The dilemma was confirmed after the hearing by Gary Golder, of the state Department of Corrections. Golder blamed the state's tight budgets of recent years, which caused the legislature to cut planned expansions at three state prisons.

The prison population is at 20,000 and projected to grow by up to 7,000 in the next five years, Spiecker told the committee.

"We're incarcerating a larger percentage of the Colorado population each year," he said.

The state also is keeping them behind bars longer under strict sentencing laws, he said.

Already, the DOC is violating state law by housing 70 of its highest-security prisoners in private prisons, Spiecker said. Private prisons have 25 percent fewer guards than state prisons, he added.

By June, Spiecker expects the state to be short 400 beds for prisoners requiring either high security, or solitary confinement because they were violent while behind bars.

In addition, he projected that the state will run out of room for women prisoners by June and regular male prisoners as early as November.

All four private prisons for men in the state are already full of Colorado inmates, he added. The one private prison for women will be soon.

And Spiecker could offer the shocked legislators no assurance that the Corrections Department has a realistic plan.

"They are relying on private prisons that do not exist," he said. The department has put out a request to the private prison industry for 3,000 new beds in the next three years - but it can easily take two years to build a new private prison, he said.

To handle the crunch, the DOC plans to double-bunk 500 prisoners in the coming year.

Colorado also could ship inmates to private prisons out of state, but it has pulled back all of its prisoners from such facilities due to serious problems. Most recently, Colorado brought 121 of its most dangerous prisoners home from Mississippi after they were involved in two riots in an under-staffed private facility there.

A 2005 state audit found that Colorado had sent leaders of prison gangs involved in six disturbances in Colorado facilities to the Mississippi lock-up. Guards there sparked a riot by opening the cell doors for all the Colorado inmates at once. Rival gangs immediately attacked each other.

Spiecker's colleague, budget staff director John Ziegler, told legislators they have no choice but to find the money to house inmates.

"The state can't just say, 'We're not taking any more inmates.' They just back up in county jails," awaiting transfer, and the state must pay the bill, he explained.

But Denver's jail is already jammed to overflowing. Denver and Jefferson County both require the state to remove its prisoners within three days, Ziegler said.

Rep. Bernie Buescher, D-Mesa County, did some rough math, multiplying the inmate population growing at more than 1,000 a year by the cost of new prison construction at $100,000 per bed for maximum security.

"That's $100 million a year in capital construction, per year, as far out as we can see," he said, appalled.
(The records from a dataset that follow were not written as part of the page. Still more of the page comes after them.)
- NbWRu2Co2 (Imm2): SevenNet-0 (machine-learned potential) (remark: without LO-TO splitting) highest Γ-point phonon frequency 267 cm^-1
- Sn4GaS8 (F-43m): GGA-PBEsol (remark: without LO-TO splitting) highest Γ-point phonon frequency 310 cm^-1
- TlNaCdS2 (P2/c): GGA-PBEsol (remark: without LO-TO splitting) highest Γ-point phonon frequency 304 cm^-1
- MgZr3C2 (P63/mmc): PET-OMat-S (machine-learned potential) (remark: without LO-TO splitting) highest Γ-point phonon frequency 567 cm^-1
- carbon disulphide (CS2) (P42/mnm), under an applied pressure of 2 GPa: r2SCAN+rVV10 (remark: without LO-TO splitting) highest Γ-point phonon frequency 1537 cm^-1 [experiment: CS2 (Cmce) at ambient pressure: highest zone-centre phonon 1530 cm⁻¹ (ATR infrared)]
- C26H26S2 (P-1), under an applied pressure of 2 GPa: rVV10 (remark: doubtful: the cell isn't fully relaxed; without LO-TO splitting) highest Γ-point phonon frequency 3149 cm^-1
- LaY4 (Cmmm): GGA-PBEsol (remark: without LO-TO splitting) highest Γ-point phonon frequency 166 cm^-1
- Zr2TaMn3 (P4/mmm): MACE-MPA-0 (machine-learned potential) (remark: without LO-TO splitting) highest Γ-point phonon frequency 215 cm^-1
- Zn2Sn2Se3Te (P4mm): PET-OMAD-S (machine-learned potential) (remark: without LO-TO splitting) highest Γ-point phonon frequency 170 cm^-1
- Zn3STe2 (P3m1): PET-OMAD-S (machine-learned potential) (remark: without LO-TO splitting) highest Γ-point phonon frequency 314 cm^-1
- La3Ni2N6 (I4/mmm): PET-OMat-S (machine-learned potential) (remark: without LO-TO splitting) highest Γ-point phonon frequency 586 cm^-1
- Cu2Ga2Sn (P-3m1): GGA-PBEsol (remark: without LO-TO splitting) highest Γ-point phonon frequency 176 cm^-1
- ZnZrO3 (Pnma): rigid-ion Morse (force field) (remark: without LO-TO splitting) highest Γ-point phonon frequency 853 cm^-1
- ScCrIr6 (P4/mmm): GGA-PBEsol (remark: without LO-TO splitting) highest Γ-point phonon frequency 293 cm^-1
- Li3AuF6 (R3): SevenNet-0 (machine-learned potential) (remark: without LO-TO splitting) highest Γ-point phonon frequency 410 cm^-1
- Rb2MgIBr3 (Immm): GGA-PBEsol (remark: without LO-TO splitting) highest Γ-point phonon frequency 224 cm^-1
- NbMo (C2/m): HSE06 hybrid DFT (remark: without LO-TO splitting) highest Γ-point phonon frequency 255 cm^-1
- YAgO2 (R-3m): SevenNet-l3i5 (machine-learned potential) (remark: without LO-TO splitting) highest Γ-point phonon frequency 569 cm^-1
- BeCo2Si (P4/mmm): DFT-LDA (remark: without LO-TO splitting) highest Γ-point phonon frequency 527 cm^-1
- HfVCSi (R3m): SevenNet-l3i5 (machine-learned potential) (remark: without LO-TO splitting) highest Γ-point phonon frequency 621 cm^-1
- L12 YPt3 (Pm-3m): PET-OMAD-S (machine-learned potential) (remark: without LO-TO splitting) highest Γ-point phonon frequency 200 cm^-1
- Co2NiCu4 (P1): MACE-MPA-0 (machine-learned potential) (remark: without LO-TO splitting) highest Γ-point phonon frequency 231 cm^-1
- C34H28N4 (C2/m), under an applied pressure of 6 GPa: MACE-MPA-0+D3(BJ) (machine-learned potential) (remark: without LO-TO splitting) highest Γ-point phonon frequency 3236 cm^-1
- FeGaI6 (Cm): MACE-MPA-0+D3(BJ) (machine-learned potential) (remark: without LO-TO splitting) highest Γ-point phonon frequency 260 cm^-1
- CdCoOS (P4/nmm): CHGNet 0.3.0 (machine-learned potential) (remark: without LO-TO splitting) highest Γ-point phonon frequency 366 cm^-1
- Zr2GaB (R-3m): HSE06 hybrid DFT (remark: without LO-TO splitting) highest Γ-point phonon frequency 507 cm^-1
- GeBi2S2Te2 (Imm2): PET-OMAD-S (machine-learned potential) (remark: without LO-TO splitting) highest Γ-point phonon frequency 295 cm^-1
- Zr2Co2Au (Immm): EAM (force field) (remark: doubtful: it relaxed to a cell whose proportions differ from the given one's by over 8%; without LO-TO splitting) highest Γ-point phonon frequency 283 cm^-1
- Cd3Hg2Te5 (Imm2): Stillinger-Weber (force field) (remark: without LO-TO splitting) highest Γ-point phonon frequency 200 cm^-1
- C12H12S4 (P21/c), under an applied pressure of 0.5 GPa: r2SCAN+D3(BJ) (remark: without LO-TO splitting) highest Γ-point phonon frequency 3119 cm^-1
- IrPtCu3Al5 (P4mm): MACE-MPA-0 (machine-learned potential) (remark: without LO-TO splitting) highest Γ-point phonon frequency 347 cm^-1
- LiNbIrTl (F-43m): PET-OMAD-S (machine-learned potential) (remark: without LO-TO splitting) highest Γ-point phonon frequency 372 cm^-1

Spiecker said that low-security prisons may cost slightly less, but then the state must add to the budget $20,000 to $30,000 per year, per inmate for operating costs.

"It's going to eat up our entire budget," Buescher said.

"We can't continue at this pace," Spiecker said.

At the back of his 100-page briefing packet, Spiecker pointed out some of the factors driving the phenomenal growth in inmate population. The obvious reasons, including increased criminality, were joined by legislation meant to crack down on crime.

One is a habitual-offender law that triples the maximum sentence on a third felony. The same law doles out life sentences to habitual offenders who commit a violent crime.

Spiecker also suggested increasing community corrections funding. That's because 297 inmates are backed up in the prisons, ready for release to community corrections, but awaiting space.

The state also is paying for another 290 state prisoners who have been approved for diversion from prisons to community corrections, but they are stuck in jails for lack of space, he said.